■ **TASK DESCRIPTION**
Your job with the data below: print everything from the line that holds "V -4.209 2.43 9.964" down to the line that holds "V -8.442 4.811 14.266", ends included, exactly, and nothing else.

■ **DATA PROVIDED**
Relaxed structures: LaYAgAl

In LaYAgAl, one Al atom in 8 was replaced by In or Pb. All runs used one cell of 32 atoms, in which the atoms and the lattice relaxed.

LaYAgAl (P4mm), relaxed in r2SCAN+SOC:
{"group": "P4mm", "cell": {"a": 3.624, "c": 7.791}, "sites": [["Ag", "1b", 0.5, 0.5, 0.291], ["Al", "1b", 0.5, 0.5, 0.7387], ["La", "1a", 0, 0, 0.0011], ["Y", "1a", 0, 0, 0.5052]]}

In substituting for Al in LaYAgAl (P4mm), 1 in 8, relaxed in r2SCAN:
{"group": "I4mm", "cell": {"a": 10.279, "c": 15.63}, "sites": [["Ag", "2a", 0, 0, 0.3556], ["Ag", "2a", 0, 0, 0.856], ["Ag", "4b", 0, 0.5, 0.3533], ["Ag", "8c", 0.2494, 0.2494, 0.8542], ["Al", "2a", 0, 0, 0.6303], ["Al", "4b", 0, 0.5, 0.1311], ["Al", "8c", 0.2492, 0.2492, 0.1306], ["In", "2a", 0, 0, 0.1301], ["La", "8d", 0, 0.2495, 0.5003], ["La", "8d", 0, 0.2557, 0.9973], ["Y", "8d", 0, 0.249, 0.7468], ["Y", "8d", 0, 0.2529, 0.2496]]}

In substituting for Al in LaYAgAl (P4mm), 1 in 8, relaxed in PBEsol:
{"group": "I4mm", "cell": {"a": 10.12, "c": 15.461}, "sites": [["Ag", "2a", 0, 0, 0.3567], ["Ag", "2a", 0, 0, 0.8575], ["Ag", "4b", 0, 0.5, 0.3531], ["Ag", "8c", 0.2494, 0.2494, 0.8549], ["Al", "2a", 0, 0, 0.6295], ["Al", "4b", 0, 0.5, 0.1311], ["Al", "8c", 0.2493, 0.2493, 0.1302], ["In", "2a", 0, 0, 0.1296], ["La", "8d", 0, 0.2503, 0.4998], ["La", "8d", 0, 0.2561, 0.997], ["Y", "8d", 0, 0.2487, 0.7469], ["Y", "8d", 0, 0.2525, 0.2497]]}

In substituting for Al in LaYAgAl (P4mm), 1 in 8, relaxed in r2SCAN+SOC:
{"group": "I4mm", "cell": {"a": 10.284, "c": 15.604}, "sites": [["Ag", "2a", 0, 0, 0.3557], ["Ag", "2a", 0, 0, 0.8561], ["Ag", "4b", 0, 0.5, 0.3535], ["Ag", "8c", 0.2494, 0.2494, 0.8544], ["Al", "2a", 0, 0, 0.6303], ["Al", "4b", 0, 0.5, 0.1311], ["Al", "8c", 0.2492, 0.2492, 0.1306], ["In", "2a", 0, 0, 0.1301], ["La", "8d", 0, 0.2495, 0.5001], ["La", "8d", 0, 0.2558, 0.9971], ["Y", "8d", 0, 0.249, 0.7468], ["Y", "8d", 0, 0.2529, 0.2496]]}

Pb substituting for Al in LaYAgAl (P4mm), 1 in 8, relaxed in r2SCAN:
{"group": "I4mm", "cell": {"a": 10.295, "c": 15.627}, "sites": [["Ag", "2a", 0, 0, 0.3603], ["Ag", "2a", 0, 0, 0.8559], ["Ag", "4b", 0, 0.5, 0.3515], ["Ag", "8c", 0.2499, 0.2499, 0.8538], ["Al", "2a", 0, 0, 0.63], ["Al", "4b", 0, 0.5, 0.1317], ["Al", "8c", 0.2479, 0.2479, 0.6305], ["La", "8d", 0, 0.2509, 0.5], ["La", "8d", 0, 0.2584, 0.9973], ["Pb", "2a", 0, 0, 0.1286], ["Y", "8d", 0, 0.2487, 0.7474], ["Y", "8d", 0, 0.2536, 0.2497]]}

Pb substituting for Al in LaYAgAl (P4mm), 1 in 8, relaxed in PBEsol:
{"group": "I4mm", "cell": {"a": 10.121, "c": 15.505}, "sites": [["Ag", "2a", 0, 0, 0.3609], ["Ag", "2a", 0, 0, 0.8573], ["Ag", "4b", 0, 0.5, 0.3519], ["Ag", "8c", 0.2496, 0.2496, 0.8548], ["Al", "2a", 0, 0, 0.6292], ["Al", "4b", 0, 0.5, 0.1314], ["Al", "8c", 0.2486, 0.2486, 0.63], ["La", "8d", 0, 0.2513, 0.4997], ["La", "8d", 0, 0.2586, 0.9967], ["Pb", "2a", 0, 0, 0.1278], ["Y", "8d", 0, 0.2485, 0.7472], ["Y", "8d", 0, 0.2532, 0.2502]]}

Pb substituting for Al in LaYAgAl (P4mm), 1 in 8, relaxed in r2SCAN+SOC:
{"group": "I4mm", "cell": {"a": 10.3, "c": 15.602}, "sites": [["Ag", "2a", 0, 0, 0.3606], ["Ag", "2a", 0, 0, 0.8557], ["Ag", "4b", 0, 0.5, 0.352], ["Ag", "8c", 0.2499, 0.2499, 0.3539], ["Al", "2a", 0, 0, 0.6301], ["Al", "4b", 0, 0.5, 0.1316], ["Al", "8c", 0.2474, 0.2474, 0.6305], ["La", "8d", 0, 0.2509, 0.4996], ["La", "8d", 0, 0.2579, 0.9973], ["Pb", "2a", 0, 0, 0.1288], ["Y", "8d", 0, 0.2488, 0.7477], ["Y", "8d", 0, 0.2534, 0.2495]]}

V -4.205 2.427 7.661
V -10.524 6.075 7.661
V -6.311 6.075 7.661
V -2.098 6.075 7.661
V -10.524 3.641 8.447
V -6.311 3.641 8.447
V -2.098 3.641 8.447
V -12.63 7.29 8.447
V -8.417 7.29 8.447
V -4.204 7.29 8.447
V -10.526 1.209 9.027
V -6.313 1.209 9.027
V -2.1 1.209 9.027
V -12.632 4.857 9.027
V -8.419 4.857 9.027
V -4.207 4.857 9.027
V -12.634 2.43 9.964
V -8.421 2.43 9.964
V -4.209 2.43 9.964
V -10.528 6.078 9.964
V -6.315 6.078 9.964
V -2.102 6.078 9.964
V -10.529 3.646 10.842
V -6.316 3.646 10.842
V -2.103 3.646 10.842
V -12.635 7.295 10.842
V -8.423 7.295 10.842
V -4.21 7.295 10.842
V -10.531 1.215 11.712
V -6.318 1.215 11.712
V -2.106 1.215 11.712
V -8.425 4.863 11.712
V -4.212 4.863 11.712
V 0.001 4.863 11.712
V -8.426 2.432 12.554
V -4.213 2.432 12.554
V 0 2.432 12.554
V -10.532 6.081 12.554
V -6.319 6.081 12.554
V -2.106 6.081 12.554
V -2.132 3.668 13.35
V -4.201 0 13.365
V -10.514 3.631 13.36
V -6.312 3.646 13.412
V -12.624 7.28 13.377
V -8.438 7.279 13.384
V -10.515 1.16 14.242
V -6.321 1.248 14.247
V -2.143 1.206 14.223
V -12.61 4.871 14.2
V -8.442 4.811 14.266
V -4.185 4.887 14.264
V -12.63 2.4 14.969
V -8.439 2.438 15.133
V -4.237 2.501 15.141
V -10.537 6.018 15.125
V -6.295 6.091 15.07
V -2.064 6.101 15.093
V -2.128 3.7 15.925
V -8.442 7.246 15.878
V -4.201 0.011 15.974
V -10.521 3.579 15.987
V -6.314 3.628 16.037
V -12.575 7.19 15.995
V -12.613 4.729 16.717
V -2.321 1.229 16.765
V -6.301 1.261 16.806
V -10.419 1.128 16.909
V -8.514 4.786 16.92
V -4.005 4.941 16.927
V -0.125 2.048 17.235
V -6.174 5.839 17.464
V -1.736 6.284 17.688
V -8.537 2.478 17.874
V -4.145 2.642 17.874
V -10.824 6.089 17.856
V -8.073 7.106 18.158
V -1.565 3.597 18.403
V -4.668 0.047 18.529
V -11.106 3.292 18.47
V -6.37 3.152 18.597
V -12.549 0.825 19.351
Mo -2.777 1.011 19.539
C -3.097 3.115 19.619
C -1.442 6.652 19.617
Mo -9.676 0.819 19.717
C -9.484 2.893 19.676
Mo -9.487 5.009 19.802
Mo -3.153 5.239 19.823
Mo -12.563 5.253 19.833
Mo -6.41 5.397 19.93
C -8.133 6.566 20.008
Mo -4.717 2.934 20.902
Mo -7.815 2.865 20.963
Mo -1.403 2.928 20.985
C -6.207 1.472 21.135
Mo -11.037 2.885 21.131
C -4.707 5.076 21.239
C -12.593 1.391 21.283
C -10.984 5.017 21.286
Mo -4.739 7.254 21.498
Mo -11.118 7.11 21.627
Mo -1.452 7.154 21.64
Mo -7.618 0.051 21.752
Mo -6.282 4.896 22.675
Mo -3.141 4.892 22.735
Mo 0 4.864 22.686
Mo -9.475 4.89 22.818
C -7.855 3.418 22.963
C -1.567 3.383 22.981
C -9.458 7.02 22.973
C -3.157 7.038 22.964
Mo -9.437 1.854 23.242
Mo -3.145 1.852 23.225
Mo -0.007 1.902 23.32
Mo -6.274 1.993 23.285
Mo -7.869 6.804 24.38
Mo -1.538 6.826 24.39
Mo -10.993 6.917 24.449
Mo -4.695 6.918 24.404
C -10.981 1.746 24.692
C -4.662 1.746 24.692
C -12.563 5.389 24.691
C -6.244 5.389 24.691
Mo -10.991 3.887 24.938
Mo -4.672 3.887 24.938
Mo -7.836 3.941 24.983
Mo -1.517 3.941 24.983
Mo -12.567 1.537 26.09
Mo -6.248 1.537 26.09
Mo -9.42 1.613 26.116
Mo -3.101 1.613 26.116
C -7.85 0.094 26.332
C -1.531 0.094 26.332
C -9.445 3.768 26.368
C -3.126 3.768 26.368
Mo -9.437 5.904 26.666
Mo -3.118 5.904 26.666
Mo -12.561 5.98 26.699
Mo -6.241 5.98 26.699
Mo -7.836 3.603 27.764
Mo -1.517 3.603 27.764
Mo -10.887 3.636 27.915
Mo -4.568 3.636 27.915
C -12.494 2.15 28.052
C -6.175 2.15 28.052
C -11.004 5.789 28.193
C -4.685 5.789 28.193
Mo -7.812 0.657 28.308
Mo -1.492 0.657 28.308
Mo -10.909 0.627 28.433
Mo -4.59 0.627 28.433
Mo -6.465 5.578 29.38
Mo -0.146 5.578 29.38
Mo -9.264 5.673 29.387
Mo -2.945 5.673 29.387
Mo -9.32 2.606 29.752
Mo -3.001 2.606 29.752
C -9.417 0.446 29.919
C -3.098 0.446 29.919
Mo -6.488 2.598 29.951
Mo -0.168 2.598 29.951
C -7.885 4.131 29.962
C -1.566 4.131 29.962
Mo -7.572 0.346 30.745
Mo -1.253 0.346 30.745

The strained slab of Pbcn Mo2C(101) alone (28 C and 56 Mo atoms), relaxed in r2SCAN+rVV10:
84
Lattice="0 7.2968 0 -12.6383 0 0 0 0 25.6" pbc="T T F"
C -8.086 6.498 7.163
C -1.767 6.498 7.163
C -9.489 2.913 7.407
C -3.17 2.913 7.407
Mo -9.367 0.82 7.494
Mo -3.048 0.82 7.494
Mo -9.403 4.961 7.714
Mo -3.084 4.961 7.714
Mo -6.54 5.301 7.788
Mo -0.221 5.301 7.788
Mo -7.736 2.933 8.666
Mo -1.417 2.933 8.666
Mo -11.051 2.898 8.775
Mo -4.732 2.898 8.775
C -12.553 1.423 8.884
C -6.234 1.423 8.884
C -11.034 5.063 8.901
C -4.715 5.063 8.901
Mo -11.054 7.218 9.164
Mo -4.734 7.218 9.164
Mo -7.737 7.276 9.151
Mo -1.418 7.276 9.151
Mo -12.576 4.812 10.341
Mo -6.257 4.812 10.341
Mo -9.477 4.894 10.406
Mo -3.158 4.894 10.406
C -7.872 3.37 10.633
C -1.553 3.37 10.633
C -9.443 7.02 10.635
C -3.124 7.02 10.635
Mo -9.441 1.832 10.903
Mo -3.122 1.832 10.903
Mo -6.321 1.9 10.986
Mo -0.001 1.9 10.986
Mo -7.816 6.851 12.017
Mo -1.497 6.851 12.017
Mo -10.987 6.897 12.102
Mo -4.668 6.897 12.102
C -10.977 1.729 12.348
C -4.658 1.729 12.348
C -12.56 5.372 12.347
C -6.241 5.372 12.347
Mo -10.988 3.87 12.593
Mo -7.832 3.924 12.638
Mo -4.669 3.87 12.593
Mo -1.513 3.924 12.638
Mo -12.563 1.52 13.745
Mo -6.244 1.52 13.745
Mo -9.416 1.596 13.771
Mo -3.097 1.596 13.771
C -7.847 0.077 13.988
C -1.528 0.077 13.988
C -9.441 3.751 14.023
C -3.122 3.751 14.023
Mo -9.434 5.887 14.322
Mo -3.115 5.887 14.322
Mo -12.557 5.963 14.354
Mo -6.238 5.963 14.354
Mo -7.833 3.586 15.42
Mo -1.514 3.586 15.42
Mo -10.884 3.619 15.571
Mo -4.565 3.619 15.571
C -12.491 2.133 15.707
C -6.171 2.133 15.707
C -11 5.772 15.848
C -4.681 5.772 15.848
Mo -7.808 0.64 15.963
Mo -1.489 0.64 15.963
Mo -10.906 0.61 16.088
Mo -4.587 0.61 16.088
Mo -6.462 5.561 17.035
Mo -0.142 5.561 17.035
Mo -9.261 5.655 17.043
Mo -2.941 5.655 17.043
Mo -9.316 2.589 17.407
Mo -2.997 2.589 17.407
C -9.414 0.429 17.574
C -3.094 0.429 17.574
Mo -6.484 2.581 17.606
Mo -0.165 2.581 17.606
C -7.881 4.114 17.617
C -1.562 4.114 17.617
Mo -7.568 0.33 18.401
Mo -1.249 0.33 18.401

■ **TASK ANSWER**
V -4.209 2.43 9.964
V -10.528 6.078 9.964
V -6.315 6.078 9.964
V -2.102 6.078 9.964
V -10.529 3.646 10.842
V -6.316 3.646 10.842
V -2.103 3.646 10.842
V -12.635 7.295 10.842
V -8.423 7.295 10.842
V -4.21 7.295 10.842
V -10.531 1.215 11.712
V -6.318 1.215 11.712
V -2.106 1.215 11.712
V -8.425 4.863 11.712
V -4.212 4.863 11.712
V 0.001 4.863 11.712
V -8.426 2.432 12.554
V -4.213 2.432 12.554
V 0 2.432 12.554
V -10.532 6.081 12.554
V -6.319 6.081 12.554
V -2.106 6.081 12.554
V -2.132 3.668 13.35
V -4.201 0 13.365
V -10.514 3.631 13.36
V -6.312 3.646 13.412
V -12.624 7.28 13.377
V -8.438 7.279 13.384
V -10.515 1.16 14.242
V -6.321 1.248 14.247
V -2.143 1.206 14.223
V -12.61 4.871 14.2
V -8.442 4.811 14.266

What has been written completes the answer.